▸ **Work instructions**: Among the lines below, a stretch begins at the one with "Pb 4.492 0 0.337" and ends at the one with "Harmonic-mean hole mass". Repeat that stretch exactly, ends included.
═══ Dataset
Pb5Hg5Se8Te2 (Cm)

This crystal was derived from Pb5Zn5Se8Te2 (Cm; itself made from Zn5Se4Te by substitution) by replacing Zn by Hg.

Structure relaxed by PBEsol in the program VASP. Also run on that structure: the hybrid HSE06 (VASP) and r2SCAN (GPAW).

Computing times, on virtual CPUs of a shared Intel Xeon server
Method | k-points | One run
PBEsol (VASP) | 5×2×5 | not given
r2SCAN (GPAW) | 5×2×5 | 3.1 h on 8 CPUs
HSE06 (VASP) | 3×1×3 | not given
One run is the wall time to compute the 20-atom cell from scratch, at fixed geometry with those k-points, plus any analysis of its bands, orbitals and charges, which differs between methods.

Spin-orbit coupling is left out of the properties listed below, though the crystal holds Hg, Pb and Te.

The crystal is monoclinic (Cm). Its primitive cell in extended XYZ format, in Å:
20
Lattice="0 4.3949 0 -2.1595 0 10.15 14.4759 -2.1975 -1.908" pbc="T T T"
Hg 10.833 0 5.061
Hg 0.494 2.197 7.919
Hg 7.585 2.197 2.517
Hg 13.255 2.197 2.632
Hg 2.314 2.197 3.777
Se 9.649 0 7.502
Se 12.308 2.197 5.315
Se 0.09 2.197 5.113
Se 1.979 0 7.69
Se 9.104 0 3.068
Se 11.798 2.197 0.516
Se 1.694 2.197 0.275
Se 3.714 0 3.528
Te 6.506 2.197 5.167
Te 6.625 2.197 -0.042
Pb 4.661 0 6.182
Pb 7.901 2.197 7.829
Pb 12.115 2.197 8.218
Pb 4.492 0 0.337
Pb 9.983 0 0.447

Property | Method and value
Band gap (eV) | PBEsol gives 0.58, HSE06 gives 1.19, r2SCAN gives 0.91
Formation energy (eV/atom) | PBEsol gives −0.215
Volume per atom (Å³) | PBEsol gives 31.38
Harmonic-mean electron mass (m_e) | PBEsol gives 0.222, r2SCAN gives 0.252
Harmonic-mean hole mass (m_e) | PBEsol gives 1.08, r2SCAN gives 1.23

In PBEsol the gap is indirect. mBJ in the program VASP has no result, as it failed a test of convergence. The machine-learned potential MACE-MPA-0 has no result, as it relaxes the crystal to another structure.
══════
▸ **Answer section**:
Pb 4.492 0 0.337
Pb 9.983 0 0.447

Property | Method and value
Band gap (eV) | PBEsol gives 0.58, HSE06 gives 1.19, r2SCAN gives 0.91
Formation energy (eV/atom) | PBEsol gives −0.215
Volume per atom (Å³) | PBEsol gives 31.38
Harmonic-mean electron mass (m_e) | PBEsol gives 0.222, r2SCAN gives 0.252
Harmonic-mean hole mass (m_e) | PBEsol gives 1.08, r2SCAN gives 1.23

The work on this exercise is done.